One of the key components of the plan is getting the laptops connected to the Internet. "The biggest problem with school is that kids learn at the expense of their own passions," says Negroponte. Up until a child enters school, he or she learns by discovery or by playing, and then teachers take over. Exploring knowledge and the world through the Internet can bring into schools that element of play - playing with ideas, he adds.
But access to cheap technology isn't enough, observers say.
"Can it be done? Yes, definitely," says Michael Best, a professor at Georgia Tech in Atlanta. "The question is, what's to be done and why.... We're better at designing technology than we are at understanding what technologies should be designed. So the challenge with creating a $100 useful Internet appliance is understanding how people will use it, how they will be empowered by it."
Not everyone shares Professor Best's conviction that it's possible to overcome the technological challenges - let alone financial, environmental, and cultural obstacles. Some of the biggest concerns, they say, are:
• Dust and heat: Dust can clog the fan that cools the power supply, causing meltdowns. Also, in some tropical regions, the computers would need to be able to withstand temperatures of 130 degrees or more.
• Power: Many rural areas lack a reliable power supply. Negroponte envisions using a hand crank or some other form of human-generated power to recharge computer batteries.

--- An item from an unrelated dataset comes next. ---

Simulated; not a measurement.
{"formula": "AmB2O4Cl", "space_group": "P-1", "property": "relaxed structure and formation energy", "method": {"name": "r²SCAN", "program": "dft", "known_error": "On compounds of Pa to Cm in our tests, with or without rVV10, it missed over 50 measured formation enthalpies by 0.07 to 0.08 eV per atom and 147 volumes by 2.2% on average."}, "notes": ["DFT took every step of the relaxation. No distortion of lower symmetry was looked for, except any that an order of spins or orbitals brings, so the crystal may be unstable against one.", "The values with spin–orbit coupling rest on a further run, with no atom moved and the spins started along c. All the others leave it out. With Pa to Cm we haven't tested the coupling's effect on the formation energy against measurement, and it can differ much between functionals and between programs.", "The hull is built from a list of measured and predicted phases of these elements, in the same method. Most of those were relaxed by a learned potential and then loosely by DFT, which in a few left the potential's cell as it was.", "In our tests the cohesive energies of Th to Cm missed by up to 1 eV per atom.", "The density takes Am's mass number as 243.", "A label such as B1 counts that element's sites, in the structure's order.", "Our list of phases has no other structure of this formula, so none was compared.", "Nearly all the compounds of Am from which the hull is built are copies of like elements' compounds, so a missing competing phase is likelier than usual.", "A partly filled 5f shell has several states in r²SCAN, and a calculation can end in one that is up to 0.1 eV per atom above the lowest, with another gap and another ranking of the magnetic orders. In our tests against measurement, r²SCAN bound trivalent americium too weakly, by about 0.8 eV for each Am atom, and tetravalent by 0.4. So it can make americium divalent where it really isn't.", "The moments on americium are the spins alone, without the orbital moment. In trivalent americium, the usual kind, the orbital moment cancels the spin, so americium may really have no moment.", "Americium has no stable isotope, so this crystal is radioactive.", "With spin–orbit coupling a gap in r²SCAN is usually too narrow, so it needn't be nearer the real one than the gap without.", "r²SCAN can choose the wrong magnetic order, or give one to a crystal that really has none."], "caution": "Some of these results are doubtful; see the notes after them.", "structure": {"cell": {"a": 4.189, "b": 6.533, "c": 8.037, "alpha": 82.52, "beta": 87.98, "gamma": 71.72}, "sites": [["Am", "2i", 0.2108, 0.0369, 0.2204], ["B", "2i", 0.1733, 0.3457, 0.8515], ["B", "2i", 0.431, 0.4388, 0.1967], ["O", "2i", 0.093, 0.4646, 0.1737], ["O", "2i", 0.169, 0.1473, 0.9185], ["O", "2i", 0.369, 0.7648, 0.7843], ["O", "2i", 0.4886, 0.3697, 0.8163], ["Cl", "2i", 0.1366, 0.2037, 0.5422]], "relaxed_in": "r²SCAN", "before_relaxation": {"source": "a guess, made by putting other elements into another crystal's structure, with its cell estimated from like compounds, by learned potentials and a fit to DFT's volumes", "space_group": "P-1", "cell": {"a": 4.198, "b": 6.529, "c": 8.05, "alpha": 82.23, "beta": 88.99, "gamma": 72.1}, "sites": [["Am", "2i", 0.2008, 0.0387, 0.2208], ["B", "2i", 0.1724, 0.3446, 0.8492], ["B", "2i", 0.4303, 0.4416, 0.1971], ["O", "2i", 0.0914, 0.4668, 0.181], ["O", "2i", 0.1634, 0.1499, 0.922], ["O", "2i", 0.3718, 0.7611, 0.7896], ["O", "2i", 0.4867, 0.3676, 0.8125], ["Cl", "2i", 0.1454, 0.1952, 0.5447]]}}, "values": {"formation_energy_eV_per_atom": -2.726, "energy_above_hull_meV_per_atom": 16, "cohesive_energy_eV_per_atom": 6.14, "band_gap_eV": 0.65, "gap_is_direct": false, "least_direct_gap_eV": 0.66, "density_g_per_cm3": 5.84, "volume_Å3_per_atom": 12.94, "magnetic_order": "ferromagnetic", "kind_of_order_is_decided_in_this_method": false, "net_moment_μB_per_formula_unit": 6.0, "formation_energy_with_spin_orbit_eV_per_atom": -2.743, "band_gap_with_spin_orbit_eV": 0.5, "dimensions_of_bonding": 3, "is_polar": false, "nearest_neighbours_Å": {"B–O": 1.32, "Am–O": 2.37, "B–Cl": 2.79}, "neighbours": {"Am": "7 O at 2.37 to 2.76 Å and 3 Cl (1 at 2.90, 1 at 2.95 and 1 at 3.24 Å)", "B1": "3 O (1 at 1.34, 1 at 1.38 and 1 at 1.39 Å) and 1 Cl at 2.79 Å", "B2": "3 O (1 at 1.32, 1 at 1.38 and 1 at 1.39 Å)", "O1 and O4": "2 B at 1.38 to 1.39 Å (127 to 129° apart) and 1 Am at 2.61 to 2.66 Å", "O2": "1 B at 1.34 Å and 3 Am (1 at 2.44, 1 at 2.63 and 1 at 2.76 Å)", "O3": "1 B at 1.32 Å and 2 Am at 2.37 and 2.49 Å", "Cl": "1 B at 2.79 Å and 3 Am (1 at 2.90, 1 at 2.95 and 1 at 3.24 Å)"}, "shortest_distances_of_other_pairs_Å": {"Am–B": 3.03}, "lowest_mixture_of_other_formulas": [{"formula": "AmB3O6", "space_group": "Pnma", "share_of_atoms": 0.833, "formation_energy_eV_per_atom": -2.826, "structure_is_by_analogy": true}, {"formula": "AmCl3", "space_group": "P6_3/m", "share_of_atoms": 0.167, "formation_energy_eV_per_atom": -2.318}], "energy_above_that_mixture_meV_per_atom": 16}, "notes_on_the_results": {"notes": ["The lowest orders that were compared lie within 1 meV per magnetic atom of each other, so in this method the crystal would order only below about 10 K, if at all, unless other pairs of spins couple more strongly.", "Through its 7 O and 3 Cl, Am shares faces with 2 Am and 1 B, edges with 4 Am and 2 B, and corners with 5 B. Through its 3 O and 1 Cl, B1 shares a face with 1 Am, an edge with 1 Am, and corners with 3 Am and 2 B (B–O–B 127 to 129°). Through its 3 O, B2 shares an edge with 1 Am, and corners with 2 Am and 2 B (B–O–B 127 to 129°).", "The formation energy is relative to distorted double hcp Am (antiferromagnetic in r²SCAN, unlike the real metal), α-rhombohedral B, O₂ molecules and Cl₂ molecules.", "The relaxed crystal is itself among the listed phases, one built by analogy with a form of PrB₂O₄Cl.", "The magnetic order is undecided, since the lowest states are too close to rank with confidence.", "The band gap is indirect, from a point near k = (0.04, 0.16, −0.08) to the zone-boundary point k = (0, 0, 0.5). Both edges of the gap belong to the majority spin. The least direct gap within one spin lies at Γ. r²SCAN puts the filled 5f levels of americium too high and the empty ones too low, so the real gap may be much wider than r²SCAN's, as it was by 1.5 to 2 eV in our tests of three dioxides. Here k is in the reciprocal axes of the conventional cell.", "Spin–orbit coupling changes the gap by at most a third, and on average narrows the direct gaps by under a third of the least one, so the bands are taken not to be inverted by it."]}, "run_times": {"relaxation_and_ground_state": ["r²SCAN single point, 25 runs (spin-polarised): from 13 s (32 atoms, 36 k-points, light settings) to 92 s (16 atoms, 216 k-points) on 16 vCPUs, summing to 15 min.", "r²SCAN relaxation (16 atoms, 96 k-points, spin-polarised, 10 steps): 4.1 min on 16 vCPUs (Intel Xeon).", "r²SCAN single point with band energies, 3 runs (16 atoms, spin-polarised): from 29 s (72 k-points, bands at 21 k-points) to 1.7 min (216 k-points, bands at 323 k-points) on 16 vCPUs (Intel Xeon), summing to 3.6 min.", "r²SCAN+SOC single point with band energies, 2 runs (16 atoms, 72 k-points): 2.5 min (bands at 21 k-points) and 6.9 min (with a search for the band edges over many further k-points) on 16 vCPUs (Intel Xeon).", "Together these used 8.5 vCPU-hours."]}}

• Internet access: While all laptops within a school will be able to "talk" to each other automatically, getting them onto the Internet may be more problematic. One possibility: Best has helped develop reliable wireless access in rural India with a technology known as wi-fi.
• Maintenance: The laptops will need to be built in such a way that they can be repaired locally. That could lead to more tech-related jobs in those countries, but will also mean more training up front. Also, teachers need to be trained to handle the technology and use it effectively.
There are also cultural barriers to be overcome.
"Many cultures see the Internet as an arm of Western imperialism and as a bastion of pornography and consumerism," Best says. And in some areas, it's not culturally acceptable for women to use technology.
In short, Negroponte and his MIT colleagues have their work cut out for them, says Mr. Zuckerman. "I think it's really hard, but the hard things are the ones worth working on."